Binocular Double Stars

Binocular Double Stars
an activity for binoculars or a small telescope

The stellar components of some double stars can be separated by using 
only 10 power binoculars. Here are ten binocular doubles to start your 
journey of discovery! 

Map DSA shows the locations of ten double stars in the early evening April sky.

Be sure that the binoculars are steadily supported to minimize vibrations for the 
sharpest view. Brace your arm against a solid surface such as a wall or a car roof, or, 
better yet, use a tripod.

Magnification and Angular Separation. People with average eyesight should be able 
to see two stars that are separated by 4 minutes of arc – with many people being able 
to discern two objects separated by 2 minutes. (Keep in mind that the full moon has a 
true angular diameter of 30 arc minutes.) 

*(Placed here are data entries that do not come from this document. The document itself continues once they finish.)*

DFT results

## alpha-quartz SiO2 (P3221), F on O's site next to interstitial F, charge 0, atom: F with 1 Si at 1.59 Å, part of the defect, the higher in binding energy of 2 such
r²SCAN ΔSCF results
remark: such values missed their lab check, which had only other elements
F 1s XPS chemical shift vs. F on the O site (q = +1): -3.75 eV
initial-state contribution to the F 1s core-level shift relative to substitutional F on the O site in charge state +1: -3.90 eV
F 1s XPS shift due to final-state effects (referenced to fluorine substituting for oxygen in the +1 charge state): 0.15 eV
Simulation summary

1. Ca₂P₂Se₆ in R3̄: r2SCAN+rVV10 D_calc 3.82 g/cm^3, energy relative to the most stable decomposition products 47 meV/atom, cohesive energy 3.79 eV/atom
2. CuIn₃Se₅ in C222₁: DFT-HSE06 calculated band gap E_g 0.84 eV; vs measured: CuIn3Se5 (phase not stated): band gap = 1.21 eV (298 K)
3. Ti₃W(203̄) slab in P2₁/m: DFT-r2SCAN work function 3.39 eV
4. F₂O₆S₂Sn(110) slab in P2₁/c: r2SCAN+rVV10 surface formation energy 0.26 J m⁻²
5. Ag2In2TeS3 in C2: AMSET without the carriers' screening of phonons (r2SCAN's bands fitted to HSE06's, with spin-orbit coupling) relative contribution of polar optical phonons to hole scattering in the pure crystal at 600 K 91 %, AMSET p-type PF_best/PF_worst at 600 K and the optimal doping for the best axis 1.1, maximum p-type power factor along the best axis at 600 K from AMSET 6.3 μW/(cm K²), AMSET electrical conductivity at 600 K for a hole concentration of 10¹⁹ cm⁻³ 9 S/cm, AMSET carrier mobility at a p-type doping level of 10¹⁹ cm⁻³ and T = 600 K 6 cm² V⁻¹ s⁻¹
6. In₆O₇Si₂ in P3̄: DFT-r2SCAN total magnetic moment per atom 0.00 μB per atom
7. DyPt8P2 in C2/m: DFT-r2SCAN D_calc 16.64 g/cm^3, energy relative to the most stable decomposition products -5 meV/atom, DOS at E_F 0.40 per eV per atom
8. As₂CuGa₃Te₂ in P4̄m2: r2SCAN+rVV10 ΔE_f -0.36 eV/atom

Computed values

Ga₄B₃N₇ (space group No. 160) / DFT-r2SCAN / Debye temperature from elastic wave velocities: 662.6 K
C₂₀H₈S₂ (space group No. 14), at 3 GPa / HSE06+D3(BJ) / cell volume per atom: 9.1 Å^3/atom; vs experiment: C20H8S2 (P21/c) at ambient pressure: volume = 10.75 Å³/atom (173 K, diffraction)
Simulation summary

Compound, Space group, Theory, Remark, Computed bandgap [eV], measured
BeRh₂O₄, #227, r²SCAN, -, 1.37, -
chromium vanadate-III, -, HSE06, -, 3.73, "band gap 2.62 eV (orthorhombic CrVO4-type (phase III), powder, 300 K, optical absorption)"
LaMg₂NbN₄, #31, DD-RSH-CAM with spin-orbit coupling, -, 3.95, -
Rb₂SnTe₄, #12, DD-RSH-CAM with spin-orbit coupling, -, 1.62, -
Pt₉AuAs₂Se₆, #1, GGA-PBEsol, -, 0.00, -
lutetium tungstate, #230, r²SCANh, -, 5.95, -
BaSrZr₂SeS₅, #26, r²SCANh, -, 1.88, -
ScAsO3, R-3, HSE06, -, 4.21, -
ZnBiSb, #92, r²SCAN, -, 0.54, -
TiSi₅O₁₂, #5, GW (G0W0 from r²SCAN), -, 8.27, -
ErReO5, C2221, PBE0, 4f levels left out, 3.93, -
SiNF₇, #160, HSE06+D3, -, 8.42, -
MgHgZn2Se4, I-42m, HSE06, -, 1.98, -
CsGe8H, P2/m, r²SCAN, -, 0.66, -
PbGeTeS, R3m, HSE06, -, 0.99, -
KCu₃S₂, #164, r²SCAN+rVV10, -, 1.28, "KCu3S2 (C2/m): band gap 1.46 eV (powder, UV-vis absorption)"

Calculated properties

[DFT-PBEsol] Zr4O (R-3, rhombohedral): density of states within about 0.4 eV of the Fermi level = 0.699 states/eV per atom
[optPBE-vdW] CaScSe2 (P4/mmm, tetragonal), (110) facet, thickness t = 8.4 Å: calculated band gap = 0.00 eV
[optB88-vdW] WMo2Ge6 (Immm), (010) surface, 8.2 Å film (remark: doubtful: it includes the strain energy of another functional's geometry): surface energy = 1.30 J/m²
[DFT-r2SCAN] MgAg6Al (P4/mmm, tetragonal), point defect Mg_Al^0, periodic cell with 32 atoms: density of states within about 0.4 eV of the Fermi level = 0.273 states/eV per atom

Q: What does rVV10 give for LaB6 (space group Pm-3m)?
A: The elastic constant C33 is 463 GPa, the elastic constant C44 is 90.4 GPa and the elastic constant C66 is 90.4 GPa.
When it is measured, the C44 is 84 GPa (single crystal, 200 K, ultrasonic).

Task: estimate the SCAN result for DyVO4 (space group I41/amd).
Answer: elastic constant C33 330 GPa, elastic constant C44 48.3 GPa and elastic constant C66 18.4 GPa
In experiments on DyVO4 (I41/amd), the C66 is 15 GPa (tetragonal I4_1/amd, 298 K, Brillouin scattering).

Q: What does LAK give for ZnTe (space group F-43m)?
A: The elastic constant C33 is 66.9 GPa, the elastic constant C44 is 33.7 GPa and the elastic constant C66 is 33.7 GPa.
In experiments on it, the C44 is 31.3 GPa (B3, single crystal, 295 K).

Task: estimate the r²SCAN0 result for eitelite Na2Mg(CO3)2.
Answer: elastic constant C33 113 GPa, elastic constant C44 26.6 GPa and elastic constant C66 71.6 GPa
HfMgPt4Zn2 (P4/mmm), keeping the MgHfRh4Zn2 lattice by HISS -> theoretical band gap 0.00 eV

{"compound": "B₂Cr₂Sc", "space_group": "#139", "method": "DFT (r2SCAN)", "mean Bader charge (Sc) [e]": 1.62, "mean Bader charge (Cr) [e]": 0.38, "mean Bader charge (B) [e]": -1.19}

DFT results

When a Ga atom (bonded to 4 O; 2.70 Å from the defect) at interstitial H (charge -1; as a hydroxyl; nearest metals Ga at 2.3 Å, Zn at 2.5 Å, Ga at 2.7 Å, Ga at 2.8 Å and Zn at 3.0 Å) in reduced-density amorphous InGaZnO$_{4}$ (ρ = 4.75 g cm⁻³) is calculated with HSE06 on r2SCAN geometries (remark: such values missed their lab check; a learned potential made the glass; it may ionize in a larger cell; metals trap two of the electrons, and in HSE06 such forms are almost never as stable as charge +1; includes a lasting rearrangement of the glass), the quadrupole coupling C_Q of ⁷¹Ga is 19.5 MHz.
When the reaction Ir(hfac)* → Ir* + hfac* on Ir(111) (hfac: hexafluoroacetylacetonate) is calculated with optB88-vdW//rev-vdW-DF2 (remark: this method puts whole depositions too far uphill), the reaction energy (each species adsorbed separately) is 0.54 eV.
When the reaction O-H* + Mo(PhEt)2 → O-Mo(PhEt)(PhEt·H)* (Mo(PhEt)2 = bis(ethylbenzene)molybdenum) on amorphous Ta$_{2}$O$_{5}$ with 4.7 OH/nm² (at a gas pressure of 10 Pa, in a 1.27 nm² simulation cell) is calculated with transition-state theory on rev-vdW-DF2//r2SCAN+rVV10 (remark: this method missed its lab check on sticking probabilities; a lower path may exist; crowded by its periodic images; one patch of a glass that a learned potential made; the path runs on past a lower product; the product can fall back, so it assumes a further step that takes 1 s; the slab has a lower form), the log10 of the net rate per site in s⁻¹, ignoring competing reactions (150 °C) is -8.9, the log10 of the net rate per site in s⁻¹, ignoring competing reactions (250 °C) is -10.1, the log10 of the net rate per site in s⁻¹, ignoring competing reactions (350 °C) is -10.9 and the log10 of the net rate per site in s⁻¹, ignoring competing reactions (450 °C) is -11.5.
We ran r2SCAN+rVV10 on a C atom (in CO; bonded to O, and to Al of the surface) of the adsorbed product of the step Mo(CO)6 → Mo(CO)5* + CO* on adsorbate-free Al(111) (at a coverage of 0.91/nm²) (remark: the product may have lower forms) and found that its bond length C-O is 1.14 Å, its bond length C-Al (to the surface) is 2.02 Å and its height above the adsorbate-free surface's top heavy atom is 2.1 Å.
Within RPBE//r²SCAN+rVV10, the etch step (*O)2SiF2 + H2O(g) → (*O)SiF2(OH) + *OH (H2O breaking the Si-O back bond) on α-quartz SiO2(0001) with 9.7 geminal silanols per nm² (1.44 nm² cell) (remark: r2SCAN+rVV10 missed its lab check on barriers) is found to have an energy barrier from the adsorbed state of 1.70 eV, an energy of the transition state relative to the isolated reactants of 1.34 eV and a backward reaction barrier of 1.10 eV.
The etch step (*Si)SiF3 + HCl(g) → *SiH + SiClF3(g) (HCl breaking the last Si-Si back bond; once the site has reacted with 2 HF) on Si(111) with a full layer of H, one on each top Si atom (1.15 nm² cell) was studied in RPBE//r²SCAN+rVV10 (remark: r2SCAN+rVV10 missed its lab check on barriers; a higher saddle may lie on the way; other bonds change too), where its energy barrier from the adsorbed state equals 2.02 eV, its energy of the transition state relative to the isolated reactants equals 2.03 eV and its ETS − E_products(ads) equals 2.72 eV.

ZnGe$_2$I$_6$ (Cm, monoclinic); r2SCAN; density ρ: 4.70 g/cm³; energy relative to competing phases: 38 meV per atom; E$_{coh}$: 2.26 eV atom⁻¹
Rb$_3$Cr$_7$O$_{12}$ (C2/m, monoclinic); r2SCAN (remark: the magnetic order is undecided); maximum on-site magnetic moment: 2.42 μB; net magnetization: 0.40 T; magnetic energy difference ΔE = E$_{other}$ − E$_{FM}$ (lowest-energy other order): -63 meV per magnetic atom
With DFT-r2SCAN, we obtain for Na2HgPuO6 (sodium mercury plutonium oxide) (No. 58) a net magnetic moment μ of 0.2 μB/atom.

Calculations on CsNH2SO3 (P21/c) with DFT-r2SCAN yield an energy above the convex hull of 60 meV atom⁻¹, an atomization energy per atom of 3.95 eV per atom and a crystal density of 3.21 g/cc.

Calculations on Hf2FeCoIr2Al2 (No. 115) with DFT-r2SCAN yield an atomic volume of 15 Å³ per atom.

With r²SCAN shifted to the HSE06 gap, we obtain for Gd2MoO3(SeO3)3 (No. 2) a direct optical absorption onset E_onset at 1 μm⁻¹ of 4.27 eV, a calculated optical absorption onset relative to Eg of 0.06 eV, a direct optical absorption onset E_onset at 10 μm⁻¹ of 4.41 eV, a direct absorption coefficient at 589 nm of 0.00 per μm and an ideal solar cell efficiency η (thickness L = 0.5 μm, direct absorption) of 0.0 %.

Calculations on Ti5Ge2Sb (No. 140) with DFT-r2SCAN yield an atomic volume of 17 Å³ per atom.

Calculations on CuNiP2O7 (No. 2) with r²SCAN+U yield a formation energy of -2.0 eV per atom.

Calculations on Ca2Pt7Si12 (calcium platinum silicide) (No. 147) with DFT-r2SCAN yield a density of electronic states at εF of 0.26 per eV per atom.

When ZrF4 (phase not stated) is measured, the refractive index is 1.59 (monoclinic). Calculations on ZrF4 (zirconium fluoride) (No. 14) with r²SCAN shifted to the HSE06 gap yield a RI at 589 nm (along b) of 1.61, a principal refractive index at 589 nm (15° from a) of 1.62 and a RI at 589 nm (31° from the c axis) of 1.63.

DFT results

hybrid DFT (HSE06) predicts that the (0 0 1) surface plane of orthorhombic perovskite ScVO₃ (7.5 Å film) has an electron affinity of 3.0 eV.
vdW-DF3-opt1 predicts that a (110) film of GaN (about 8 Å thick, with Sc for the outermost Ga) has an electron affinity of 2.7 eV.
HISS predicts that the (101) surface of MgGa2Te4 [I-42m] (16.1 Å film) has an electron affinity of 4.2 eV.
hybrid DFT (HSE06) gives the (100) surface of Ba2ThS6 [P42/nmc] (5.5 Å film) an electron affinity of 2.2 eV.
r²SCAN+rVV10 gives the (0 1 0) surface plane of NaNiO₂ [P2₁/c, monoclinic] (9.0 Å film) an electron affinity of 3.9 eV.
DFT-PBEsol gives the (1 1 1) surface plane of MoO₂ [Fm-3m, cubic] (8.5 Å film) an electron affinity of 4.5 eV.
HISS gives the (110) surface of HfV2O6 [C2/m] (12.9 Å film) an electron affinity of 3.8 eV.
DFT (LDA) predicts that the (1 1 0) surface plane of SrCO₃ [Ama2, orthorhombic] (5.4 Å film) has an electron affinity of 1.8 eV.
optB88-vdW predicts that the (0 1 0) surface plane of LiAlSe₂ [Pna2₁, orthorhombic] (16.5 Å film) has an electron affinity of 3.1 eV.
DFT (LDA) gives the (11-20) surface of RbNaTlBi [R3m] (10.6 Å film) an electron affinity of 2.2 eV.
HSEsol gives the (0 0 1) surface plane of cotunnite-type MnF₂ [Pnma, orthorhombic] (10.3 Å film) (remark: not the ground state) an electron affinity of 3.2 eV.
DFT (LDA) predicts that the (010) surface of BaCu2Sb2Se6 [P-1] (13.6 Å film) has an electron affinity of 4.7 eV.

Since the double stars in this activity have a true angular separation of at least 41 arc 
seconds, a pair of 10 power binoculars will increase their apparent separation ten times 
to at least 410 arc seconds, which equals slightly more than 7 arc minutes. Therefore, 
while they will appear close, they should be discernible as two separate points of light. 

Three double stars are challenges. Two because they are very close indeed, and one 
because the primary star is much brighter than the secondary.

An 8th-magnitude star is very dim for 10x50 binoculars. So, go no fainter. Steady 
support is essential. Otherwise, they just won’t be split.